A kolache has fruit in it. These are pigs in a blanket. They are not a “Texas” thing. They are a Czech thing.
21Jason is wrong, he obviously isn’t from texas. the Kolache IS, in fact. a texas thing. Did you even read the article before posting? It addresses the confusion you have.
~Long live Kolaches
22I never knew people outside of Hawaii at these!! Lulu can get these from the Manapua truck and some of the convienece store downtown Honolulu… I loved graving one before catching the bus home
23Moved from the St. Louis area to Dallas and am hooked on Kolaches. Sure, they are little fat bombs but are soooo delicious. Some of the bakeries put either a jalapeno sausage or jalapeno in the kolache.
Yum, yum, yum!!
24I’m a Brit who used to travel to Texas alot to visit an expat friend of mine, these were always a great remedy for ‘the morning after’ We used to get them from a place in Plano and the bread was a little different to this, kind of like Croissant pastry, and they also had cream cheese in them. I sometimes make an approximation of them myself with ingredients that are available over here: Just-Rol croissant pastry, hotdogs( I use jumbo hotdogs cut in half) and Philidelphia cream cheese. Take a triangle of the pastry, slather it with the cheese then roll the hotdog in the pastry and crimp the ends together with your fingers so that the entire dog is encased, then cook the lot in the oven according to the temp \ time on the pastry packet. Serve up with some mustard on the side (American obviously, English mustard would just be dangerous at breakfast time).

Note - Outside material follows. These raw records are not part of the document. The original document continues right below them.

Surrogate-model predictions

formula  space group  case  functional  remark  result
zinc-blende aluminum arsenide  -  Mg at the Al position next to a vacancy on the As sublattice  ML-estimated HSE06  shallow levels aren't counted  (0/1-) acceptor level below the conduction band 0.48 eV
monoclinic gallium oxide  -  Cu at the Ga position next to Ti at the Ga position  ML-estimated HSE06  shallow levels aren't counted  (1+/0) donor level below the conduction band 2.86 eV
beta-silicon nitride  -  Hf at the Si position next to a Li interstitial defect  surrogate HSE06  shallow levels aren't counted  (1-/2-) double acceptor level below the conduction band 0.23 eV
zinc-blende ZnSe  -  C at the Se position next to Nb at the Zn position  ML-predicted HSE06  shallow levels aren't counted  (1+/0) donor level below the conduction band 2.24 eV
zinc-blende gallium phosphide  F-43m, #216  Re at the Ga position next to Se at the P position  estimated HSE06  shallow levels aren't counted  (2+/1+) double donor level below the conduction band 1.84 eV
zincite (zinc oxide)  -  Al at the Zn position next to a Mn interstitial defect  estimated HSE06  shallow levels aren't counted  (4+/3+) transition level below the conduction band 2.35 eV
monoclinic ZrO2  P21/c  vacancy of Zr next to a vacancy of Zr  estimated HSE06  shallow levels aren't counted  (1-/2-) double acceptor level below the conduction band 3.42 eV
2H-tungsten diselenide  -  Mg at the W position next to Mo at the W position  ML-HSE06  shallow levels aren't counted  (2-/3-) triple acceptor level below the conduction band 0.36 eV
zinc-blende gallium arsenide  F-43m, #216  As on the Ga site next to Cd at the Ga position  ML-HSE06  shallow levels aren't counted  (0/1-) acceptor level below the conduction band 0.25 eV
α-gallium nitride  -  As at the Ga position next to S at the N position  ML-HSE06  shallow levels aren't counted  (3+/1+) transition level below the conduction band 1.62 eV
cubic yttrium oxide  Ia-3, #206  Cd at the Y position next to Ga at the Y position  ML-predicted HSE06  shallow levels aren't counted  (1+/0) donor level below the conduction band 4.71 eV
hafnon (hafnium silicate)  -  oxygen–silicon divacancy  estimated HSE06  shallow levels aren't counted  (2-/3-) triple acceptor level below the conduction band 1.75 eV
α-quartz silica  -  Li at the Si position next to N at the O position  surrogate HSE06  shallow levels aren't counted  (2+/1+) double donor level below the conduction band 6.17 eV
diamond cubic silicon  -  substitutional C impurity next to a substitutional Pd impurity  surrogate HSE06  shallow levels aren't counted  (0/1-) acceptor level below the conduction band 0.19 eV
ZB indium phosphide  -  Ga at the In position next to a vacancy on the P sublattice  surrogate HSE06  shallow levels aren't counted  (1+/1-) transition level below the conduction band 0.16 eV
CuAu-I ordered InGaAs2  P-4m2  C on In's site next to Sn on In's site, an ordered alloy  surrogate HSE06  shallow levels aren't counted  (1+/0) donor level below the conduction band 0.03 eV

Estimates for ideal, clean interfaces

We ran ML-estimated r2SCAN+rVV10 on the interface between V (110) and CaTiO3 (100) (remark: this method failed a lab check: a work of adhesion's change between two substrates) and found that its interfacial cleavage energy is 2.47 J/m2.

25It’s still a pig in a blanket but just in sweet bread.
26Sorry but a sausage kolache is not a “Texas kolache”, and is technically not even a kolache. It a Czech food and is called a klobasnek. I was born and raised in Texas, had family in West, and I am Czech and Polish.
27They (kolaches) aren’t just in TX anymore, there’s a store in St. Louis called St. Louis Kolaches that sell them. But I had I had been eating them for years even before I moved to HEB in TX back in early the 2000’s.
28Coming from a Czech, this sounds and looks delicious! While czechs wouldn’t call it a kolac (here kolac is sweet), I would love to try one.
And as the article points out, this kind of kolache is its own thing, just like a hamburger.
There is a crazier version to kolace – it is always sweet (sometimes made strictly from, or a combination of fruit jams, poppy seed filling, sour cream), called Frgal. It is a giant version of a kolac, with almost no dough border.
Usually it is as big as a small piza:)
https://www.google.cz/search?q=kolache&client=firefox-b&source=lnms&tbm=isch&sa=X&ved=0ahUKEwjQpcr_iMzQAhWoJMAKHcpsBAMQ_AUICCgB&biw=1920&bih=1089#tbm=isch&q=vala%C5%A1sk%C3%A9+frg%C3%A1le
But it is more of a local specialty, made in a certain part of Czech Republic (Valassko). It is quite amazing, and best eaten when freshly baked!